By Mary Whitfill, editor-in-chief

Through the lens of her Nikon D5000, Lindsay Baer uses her photography and video-making skills to portray women’s and mental health issues, using powerful images to display how these topics have affected her own life. This weekend, the former College of Arts, Media and Design (CAMD) student will display her work as part of the 36th Fort Point Open Studios.

The Baltimore native recently moved into a space above Midway Studios. She works full time for filmmaker Raber Umphenour. Residents of the building, which is part of the Fort Point Community, are almost exclusively collaborative artists

“There’s a high density of artists in the neighborhood compared to other places in Boston,” Baer said. “I’ve met a lot of really incredible people – they’re all, or I guess mostly, older than me, so they have experiences and a way of looking at the world that I just don’t have and wasn’t really getting in school.”

Fort Point consists of various studio spaces and galleries where artists can both live and work. Twice a year, the Open Studios program gives them a chance to open their doors to the public and display their pieces.

“Part of our mission is to promote the work of our artists and to really engage with the public,” Emily O’Neil, executive director of the Fort Point Arts Community, said. “Open Studios is really the cornerstone of our mission in terms of allowing the public to see what happens inside our studios.

This year, the work of over 150 artists will be displayed at Midway Studios, Factory 63, 249 A Street Cooperative, 315 on A Street, Boston Button Factory, The Artists Building, FP3. Gallery, Atlantic Wharf, 25 Channel Center St., Grand Circle Gallery and the Boston Children’s Museum. Baer’s gallery, full mental nudity, will be on display on the second floor of Midway Studios at 15 Channel St.

“Everyone is showing out of their home, there is a group space in the the lobby and there is art up, but I’m just hanging out in my apartment,” Baer said. “I put up some work that I really like and really want to share with people – the things I feel most strongly about.”

Baer’s photography and editing style lends itself to a variety of photographic works, but she focuses specifically on self-portraits in full mental nudity.

“I picked up a camera in 10th grade and I didn’t really have friends at the time, so I just used myself as a model and that’s kind of how I got into self-portraiture,” Baer said. “It was a way for me to express myself without using words and to document myself and my existence… and also expressing things that I didn’t feel comfortable speaking out loud.”

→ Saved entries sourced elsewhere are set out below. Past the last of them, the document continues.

Predictions of a model fitted to DFT for real and hypothetical materials (not first-principles results):

| Crystal | Symmetry | System | Theory | Remark | Result |
|---|---|---|---|---|---|
| Pm-3n Nb3Pt(110) on Pnma YAlO3(110), fit 3 | - | - | ML-r2SCAN+rVV10 with HSE06 band edges | this method failed a lab check | n-type barrier height 2.78 eV |
| WSr3N4 | Pmn2_1, No. 31 | Co dopant on a W site, optimal growth conditions for forming the defect | ML-r2SCAN with HSE06 band edges | further charges may be stable | formation energy for E_F in the middle of the band gap 2.93 eV |
| Co6OF11 | P1, No. 1 | (010) surface plane | ML-r2SCAN+U | - | surface energy σ 0.66 J/m² |
| ZnSnO3 | R3c | interstitial S | an ML model of the study of a defect (r2SCAN, against HSE06's band edges) | further charges may be stable | ΔE_f of the defect at midgap under optimal growth conditions for its formation 1.00 eV |
| Mg2As2O7 | C2/m | C on O's site | ML-r2SCAN with HSE06 band edges | further charges may be stable | ε(0/+) − E_v 3.22 eV |
| glassy silver-silicon-selenium (34 at.% Ag, 46 at.% Si and 20 at.% Se) | - | - | ML-r²SCAN | a learned potential made the glass | ε_s 18.4 |
| Be2CdCaSe4 | P2_1, No. 4 | - | ML-r2SCAN+rVV10 | - | modulus of rigidity 22.0 GPa |
| C14H12CaN4O5S2 | C2/c, No. 15 | - | ML-r2SCAN+rVV10 | - | hole mass 9.4 m_e |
Within ML-r2SCAN, VNb3Na4O12 (C2/c) is found to have a me* of 4.7 m₀.
Within ML-r2SCAN+rVV10, Sn3AsSe4O (P21) is found to have a me* of 1.11 m₀.
Al2FeTeS3 (P-3m1) was studied in ML-r2SCAN+rVV10, where its me* equals 5.3 m₀.
Within ML-r2SCAN+rVV10, C8H6Cl2O2 (P-1) is found to have a me* of 4.6 m₀.
Rb2YCsCl6 (R-3) was studied in ML-r2SCAN+rVV10, where its me* equals 2.21 m₀.
W2SnPbO8 (P41212) was studied in ML-r2SCAN+rVV10, where its me* equals 4.5 m₀.
C17H18N2OS (P-1) was studied in ML-r2SCAN+rVV10, where its me* equals 6.1 m₀.
Within ML-r2SCAN+rVV10, Pb2BF7 (P-1) is found to have a me* of 1.17 m₀.
Ga7BiS8 (P4/nmm) was studied in ML-HSE06 + spin-orbit coupling, where its me* equals 0.44 m₀.
Within ML-r2SCAN+U, Cs2ZnPO4F (P21/c) is found to have a me* of 0.46 m₀.
Within ML-r2SCAN, ZrTh2O6 (C2/c) is found to have a me* of 2.9 m₀.
AgZn2Be2AsSe7 (I-4) was studied in ML-r2SCAN, where its me* equals 0.44 m₀.
Within ML-HSE06, WAg2CaS4 (Imm2) is found to have a me* of 0.84 m₀.
In2PbS4 (Cmcm) was studied in ML-r2SCAN, where its me* equals 0.39 m₀.
Within ML-r2SCAN, LuZrO3F (R3m) is found to have a me* of 2.09 m₀.
Ga2In2CdZnTe4Se4 (P1) was studied in ML-r2SCAN+rVV10, where its me* equals 0.165 m₀.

Task: estimate the ML-HSE06 + spin-orbit coupling result for Zn0.125Cd0.875S0.25Se0.75/GaAs0.1875Sb0.8125 on In0.1875Al0.8125As(001) (remark: this method failed a lab check).
Answer: hole barrier from the first layer into the second -1.62 eV

Q: What does ML-r²SCAN give for hexagonal MnAlB₄ (space group P6/mmm)?
A: The formation energy is -0.17 eV/atom.

Q: What does ML-r2SCAN with HSE06 band edges give for an interstitial H atom in orthorhombic ordered Ba₀.₅Ca₀.₅O (space group Pnma) (Δμ at the growth limit of lowest defect ΔHf) (remark: further charges may be stable)?
A: The formation energy with Fermi level in mid gap is 0.69 eV.

Q: What does ML-r²SCAN give for the (001) surface of PuRuC2 (space group Pnma)?
A: The work function is 3.87 eV.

# Neural-network predictions for materials that may not exist

Formula	Functional	Remark	Density [g/cm³]
non-crystalline HfO2-Al2O3-TiO2 (molar ratio 81.1:8.1:10.8)	ML-r²SCAN+rVV10	a learned potential made the glass	8.27
amorphous Zn78In17Co5 oxide	ML-r²SCAN+rVV10	a learned potential made the glass	5.84
non-crystalline SiO2-P2O5-B2O3-ZnO (molar ratio 76:8.8:8.2:7)	ML-r²SCAN+rVV10	a learned potential made the glass	2.32
a-Co44B34Ni22	ML-r2SCAN meta-GGA	a learned potential made the glass	7.93
a-Mo74B15Ti11	ML-r2SCAN meta-GGA	a learned potential made the glass	8.85
non-crystalline Se49Te32Si19	ML-r²SCAN+rVV10	a learned potential made the glass	4.27
non-crystalline Si64Ni20Co16	ML-r2SCAN meta-GGA	a learned potential made the glass	5.28
non-crystalline As39S32Ge19Te10	ML-r²SCAN+rVV10	a learned potential made the glass	4.01
non-crystalline Si44As29Pb27	ML-r²SCAN+rVV10	a learned potential made the glass	5.53
a-Fe47B28Hf14W11	ML-r2SCAN meta-GGA	a learned potential made the glass	10.55
non-crystalline ZnO-MgO-Ga2O3-In2O3 (molar ratio 59.6:23.4:9.9:7)	ML-r²SCAN+rVV10	a learned potential made the glass	5.21
non-crystalline Nb2O5-Bi2O3 (molar ratio 79:21)	ML-r²SCAN+rVV10	a learned potential made the glass	5.14
amorphous Zr66Y34	ML-r2SCAN meta-GGA	a learned potential made the glass	5.69
amorphous Na53Ta40Ni7 oxide	ML-r²SCAN+rVV10	a learned potential made the glass	5.63
amorphous Ge13Se70Te17	ML-r²SCAN+rVV10	a learned potential made the glass	4.52
non-crystalline Si88Zr7Ti5	ML-r2SCAN meta-GGA	a learned potential made the glass	3.93
non-crystalline B2O3-SiO2-ZrO2 (molar ratio 38.9:43.1:18.1)	ML-r²SCAN+rVV10	a learned potential made the glass	2.44
amorphous Zn50Te36Zr14 oxide	ML-r²SCAN+rVV10	a learned potential made the glass	5.52
non-crystalline Ta2O5-Na2O (molar ratio 65:35)	ML-r²SCAN+rVV10	a learned potential made the glass	6.55
non-crystalline Ge83Nb12Zr5	ML-r2SCAN meta-GGA	a learned potential made the glass	5.99
amorphous Ta73Ti27 oxynitride with 50% N	ML-r²SCAN+rVV10	a learned potential made the glass	7.88
a-Co92W8	ML-r2SCAN meta-GGA	a learned potential made the glass	10.13
non-crystalline La2O3-CaO-HfO2 (molar ratio 47.1:30.9:22.1)	ML-r²SCAN+rVV10	a learned potential made the glass	6.14
non-crystalline Si0.67Y0.25Al0.08O1.57N0.17	ML-r²SCAN+rVV10	a learned potential made the glass	3.25
amorphous Fe57B43 oxide	ML-r²SCAN+rVV10	a learned potential made the glass	3.72
amorphous S79Si14Ti7 oxide	ML-r²SCAN+rVV10	a learned potential made the glass	2.88
amorphous Sb54Y33Ge13 oxide	ML-r²SCAN+rVV10	a learned potential made the glass	5.55
non-crystalline Al48Ni37Te15	ML-r2SCAN meta-GGA	a learned potential made the glass	5.24
non-crystalline B2O3-SiO2 (molar ratio 75.4:24.6)	ML-r²SCAN+rVV10	a learned potential made the glass	2.05
non-crystalline Si0.96Y0.04O1.1N0.59	ML-r²SCAN+rVV10	a learned potential made the glass	2.70
non-crystalline Hf0.81B0.16Zr0.03O1.44N0.32	ML-r²SCAN+rVV10	a learned potential made the glass	8.72
a-Zr85B15	ML-r2SCAN meta-GGA	a learned potential made the glass	6.36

A fitted model's guesses for real and hypothetical materials

When ZrNi5 (P6/mmm) is calculated with ML-r2SCAN, the bulk elastic modulus is 197 GPa. When V2Ag2Hg3S6 (Fdd2) is calculated with ML-r2SCAN+rVV10, the bulk elastic modulus is 37.2 GPa. When Ba7CaMg5Cu4Sb10 (P31m) is calculated with ML-r2SCAN+rVV10, the bulk elastic modulus is 43.2 GPa. We ran ML-r2SCAN on LaCu3Zn (I4mm) and found that its bulk elastic modulus is 88 GPa. When Ba2CaSnSe4 (P2/m) is calculated with ML-r2SCAN+rVV10, the bulk elastic modulus is 46.3 GPa. When Ca2RuZnSi2 (P-4m2) is calculated with ML-r2SCAN, the bulk elastic modulus is 67 GPa. We ran ML-r2SCAN+rVV10 on Be3MgTe4 (Cmmm) and found that its bulk elastic modulus is 54 GPa. We ran ML-r2SCAN on Ac2In2Sn2Hg5Au10 (Pm) and found that its bulk elastic modulus is 76 GPa.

{"compound": "La0.22As0.24S0.54 glass", "method": "ML-r²SCAN+rVV10", "remark": "a learned potential made the glass", "formation energy [eV/atom]": -1.1}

Formula & Space group & Theory & Estimated band gap [eV] \\
\hline
AsTi6S13I & P3 & ML-HSE06+D3 & 1.19 \\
According to ML-r²SCAN, ordered Li2CuMo1.5W0.5O8 (P-1) has an ε_inf of 3.98. According to ML-HSE06, on the structure from r²SCAN+U, CaOSeZn (C2/m) has an ε_inf of 4.65. At the ML-r²SCAN level, FO3ScTe (P-1) shows an ε_inf of 3.73. At the ML-r²SCAN level, the strontium hafnium oxide Sr2HfO4 (Pbam) shows an ε_inf of 3.74. According to ML-r²SCAN, Ag4TiSe4 (I-42m) has an ε_inf of 7.84. According to ML-r²SCAN, Al2Li2Mo3O16Te (P2) has an ε_elec from r2SCAN of 4.34. At the ML-PBEsol+U level, the strontium indium oxide Sr2In2O5 (C2/m) shows an ε_inf of 4.28. At the ML-HSE06 level, Ba2Si2Te (Fd-3m) shows an ε_inf of 7.01.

While at Northeastern University, Baer, now 21, studied studio art, a joint degree program with CAMD and the School of the Museum of Fine Arts, before leaving to pursue art full time. Since then, Baer has worked from sun-up to sun-down to pursue her career as an artist.

“I usually work with my boss from 10 until 7. When we are on a shoot, it can be anywhere from an 8-hour shoot to a 14-hour shoot, it really just depends,” she said. “A lot of the time is spent in the studio processing footage and editing. After that, I go home and try to start focusing on my own work. I usually go to bed around 2 a.m.”

It is this kind of dedication that makes public appreciation important, O’Neil said.

“Fort Port has an unbelievably strong artist community,” she said. The artists advocate very strongly to keep Fort Point culturally relevant.”